··· Document section ···

18th  November (Wednesday)
    Silvia Saccon (UNL)
    Direct-sum behaviour over one-dimensional rings of infinite Cohen-Macaulay type - II

19th  November (Thursday) No seminar.


11th  November (Wednesday)
    Silvia Saccon (UNL)
    Direct-sum behaviour over one-dimensional rings of infinite Cohen-Macaulay type - I

    Abstract:Let (R,m) be a one-dimensional Noetherian local ring whose m-adic completion is reduced. The monoid C(R) of isomorphism classes of maximal Cohen-Macaulay modules carries information about the direct-sum behavior of modules in C(R). The key to describing the monoid C(R) is to determine the possible ranks of indecomposable maximal Cohen-Macaulay modules over the completion. I will discuss the structure of C(R) when all the analytic branches of R have infinite Cohen-Macaulay type.

12th  November (Thursday) No seminar.
 

4th and 5th November (Wednesday & Thursday)
    Brian Harbourne (UNL)

···

• What the task asks
Answer these questions using the seminar schedule above, one answer per line and numbered to match.
1. Who is listed for 4th and 5th November?
2. According to the abstract, what is the key to describing the monoid C(R)?
3. Which two Thursdays does the schedule mark as having no seminar?

··· Data to examine ···

First-principles data

* zinc-blende InP, (110) surface, 12.6 Å thick film: r2SCAN electron affinity (EA) 4.10 eV; vs expt.: electron affinity = 4.38 eV (single crystal, (110) face, photoelectric threshold minus gap)
* Ge4H, freestanding sheet, outermost H replaced by F: HSE06 electron affinity (EA) 6.84 eV
* rock-salt MgO, (001) surface, 6.3 Å thick film: PBEsol electron affinity (EA) 1.74 eV; vs expt.: MgO (Fm-3m): electron affinity = 1 eV
* Bi2OSe2, freestanding sheet: HSE06@PBE electron affinity (EA) 4.08 eV
* Cd3Se2Te [P3m1], (11-20) surface, 6.6 Å thick film: PBE electron affinity (EA) 3.91 eV
* YAlInN3 [P3m1], (11-20) surface, 4.8 Å thick film: PBEsol electron affinity (EA) 3.71 eV
* GaAlNAs [P3m1], (11-20) surface, 3.6 Å thick film: PBE electron affinity (EA) 3.05 eV
* CaZnBiF [P4/nmm], (100) surface, 8.4 Å film: r2SCAN electron affinity (EA) 2.44 eV
* CuI-V, freestanding sheet, N = 2 layers: PBEsol+D3(BJ) electron affinity (EA) 2.90 eV; vs expt.: CuI (F-43m): electron affinity = 3 eV
* Bi2Te3 [R-3m], sheet, 2 layers: rev-vdW-DF2 electron affinity (EA) 4.61 eV; vs expt.: Bi2Te3 (R-3m): electron affinity = 5.2 eV
* sphalerite (ZnS), (110) surface, 9.5 Å thick film: r2SCAN electron affinity (EA) 3.34 eV; vs expt.: electron affinity = 3.8 eV ((110) face, photoemission ionisation energy minus band gap)
* ordered InSe0.75S0.25, freestanding sheet: PBEsol (remark: doubtful) electron affinity (EA) 4.49 eV
* c-Si, (110) surface, H-passivated thin film, t = 15.4 Å: HSE06@PBE electron affinity (EA) 3.51 eV
* SnBiSbTe4 [R3m], freestanding sheet, 1-layer-thick film: vdW-DF-cx (remark: doubtful) electron affinity (EA) 4.24 eV
* GaScN2 [R3m], (11-20) surface, 6.6 Å film: PBE electron affinity (EA) 2.58 eV
* BiSbTe3 [P21/m], freestanding sheet, N = 2 layers: PBE+D4 electron affinity (EA) 4.34 eV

···

• Solution to this task
1. Brian Harbourne (UNL)
2. Determining the possible ranks of indecomposable maximal Cohen-Macaulay modules over the completion.
3. 12th November and 19th November.